BENKELMAN, Neb. — As the television-over-the-Internet service Aereo squared off against broadcasters over copyright claims in the Supreme Court, a similar startup called FilmOn stood on the sidelines.
Like Aereo, FilmOn offers over-the-air TV channels through a website and mobile apps. Also similar to Aereo, FilmOn’s offerings are affected by Wednesday’s Supreme Court decision saying that such a setup is prohibited under U.S. copyright law, at least without paying broadcasters.
While the case was being argued in court, FilmOn founder Alki David told me that broadcast channels represent less than 5 percent of what FilmOn offers, so there’s plenty to watch — regardless of the outcome. In anticipation of the court ruling, I spent part of a recent trip assessing that claim using a laptop, an iPad, an iPhone and a Samsung Android phone.
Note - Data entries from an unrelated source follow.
Calculated properties

With r²SCAN, we obtain for the (011) face of orthorhombic Mn₂Os₃Si (space group Immm, no. 71) a work function Φ of 4.37 eV.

DFT results

r²SCAN+U run on CrCoO4 in Cmcm, no. 63 finished: cell volume per atom = 12 Å³ per atom; vs experiment: volume = 11.92 Å³/atom (diffraction)
DFT-r2SCAN run on Al4Ca3Si6 (10-11) surface in P-3m1, no. 164 finished: surface energy = 0.8 J/m2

ordered W0.5Mo0.5S2, nanosheet, +3.2% uniaxial strain along a shortest lattice vector by DFT (PBEsol) → in-plane transverse strain -0.738 %
FeSb2 (iron antimonide) (Pnnm, orthorhombic), -2.25% biaxial strain in the (010) plane by MACE-MPA-0 (machine-learned potential) → strain energy 13.39 meV/atom, average in-plane stress (tensile positive) -4.916 GPa
SrSi2 (strontium silicide) (P4_132, cubic), +2.25% biaxial strain in the (001) plane, other dimensions held by SevenNet-0 (machine-learned potential) → lowest q = 0 optical phonon frequency ν_opt (minus sign if imaginary) 33.51 cm⁻¹
Mg4 O8 Pb1 Si1 (F-43m, cubic), +3% biaxial strain in the (111) plane by DFT (PBE) → CBM effective mass 0.24 m0
BN, sheet by DFT (LDA) (remark: without LO-TO splitting) → highest-frequency Γ mode without LO–TO splitting 1388 cm⁻¹
Hf1 O4 Si1 (F-43m, cubic) by DFT (r2SCAN) → average volume per atom 22.8 Å³/atom; vs measured: Hf1 O4 Si1 (I41/amd): volume = 10.73 Å³/atom (diffraction)
BaPbTi2O6 (barium lead titanium oxide) (P4/mmm, tetragonal), on the lattice of SrPbTi2O6 by DFT (r2SCAN) → average nearest-neighbor distance 2.119 Å, avg. NN distance at the Ba site (12 neighbors) 2.790 Å
CrTaS4 (chromium tantalum sulfide) (P-6m2, hexagonal) by rev-vdW-DF2 → crystal density 5.642 g/cm^3, average nearest-neighbor distance 2.390 Å, length of lattice vector a 3.192 Å, unit-cell edge length c 12.05 Å, avg. NN distance at the S site (3 neighbors) 2.390 Å
CrSi2-type HfSn2, -1.2% biaxial strain in the (0001) plane by r²SCAN+SOC → electronic density of states near the Fermi level (within about 0.2 eV) 0.383 states/eV per atom, average in-plane stress (tensile positive) -3.026 GPa
Hf1 O8 Si3 (C2, monoclinic), +1.6% uniaxial strain along [001] by DFT (PBE) → computed lowest direct bandgap 5.059 eV
Cd2 P1 Sb1 Sr1 (P3m1, trigonal) by DFT (PBEsol) → computed bandgap 0.00 eV
austenite (Fe) by DFT (r2SCAN) (remark: not the ground state) → electronic density of states near the Fermi level (within about 0.2 eV) 0.812 states/eV per atom, mean Fermi velocity ⟨v_F⟩ 4.355 10⁵ m/s, spin polarization near the Fermi level -68.32 %, largest atomic spin magnetic moment 2.863 μB; vs measured: ordered moment = 0.7 μB (fcc, for Fe, metastable fcc phase)
ordered Hf0.5Zr0.5SiO4 (I-4m2, tetragonal), -4.5% biaxial strain in the (001) plane by GLLB-SC → computed lowest direct bandgap 9.024 eV
WS2 (tungsten sulfide) (P6_3/mmc, hexagonal) by r²SCAN+rVV10 (remark: without LO-TO splitting) → highest-frequency Γ mode without LO–TO splitting 442 cm⁻¹; vs measured: highest zone-centre phonon = 438.3 cm⁻¹ (powder, 300 K, infrared reflectance)
TaMo2CrN4 (tantalum molybdenum chromium nitride) (P3m1, trigonal) by MACE-MPA-0 (machine-learned potential) (remark: without LO-TO splitting) → highest-frequency Γ mode without LO–TO splitting 576 cm⁻¹
KScO2 (R-3m) by DFT (PBEsol) → average volume per atom 13.5 Å³/atom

While Aereo’s monthly service starts at $8, FilmOn is free. But you have to put up with a short video ad before you start watching. You can watch on Windows and Mac computers, iOS, Android and BlackBerry 10 devices and Roku’s streaming player. You can watch channels live or record up to 10 hours of shows for free. You can also buy more space to store the shows you record.
FilmOn offers broadcast stations from nearly 20 markets in the U.S., including New York, Chicago, Los Angeles and Boston. That’s bound to go away following Wednesday’s ruling, unless FilmOn is able to negotiate licensing deals with some or all of the broadcasters. In fact, a federal judge in Washington had already banned FilmOn’s broadcast offerings in most of the country (though I was able to watch anyway during my trip by deceiving the app about my location).
Beyond broadcast TV
Besides over-the-air channels, FilmOn offers more than 600 on all sorts of topics, including fashion, travel, comedy and news.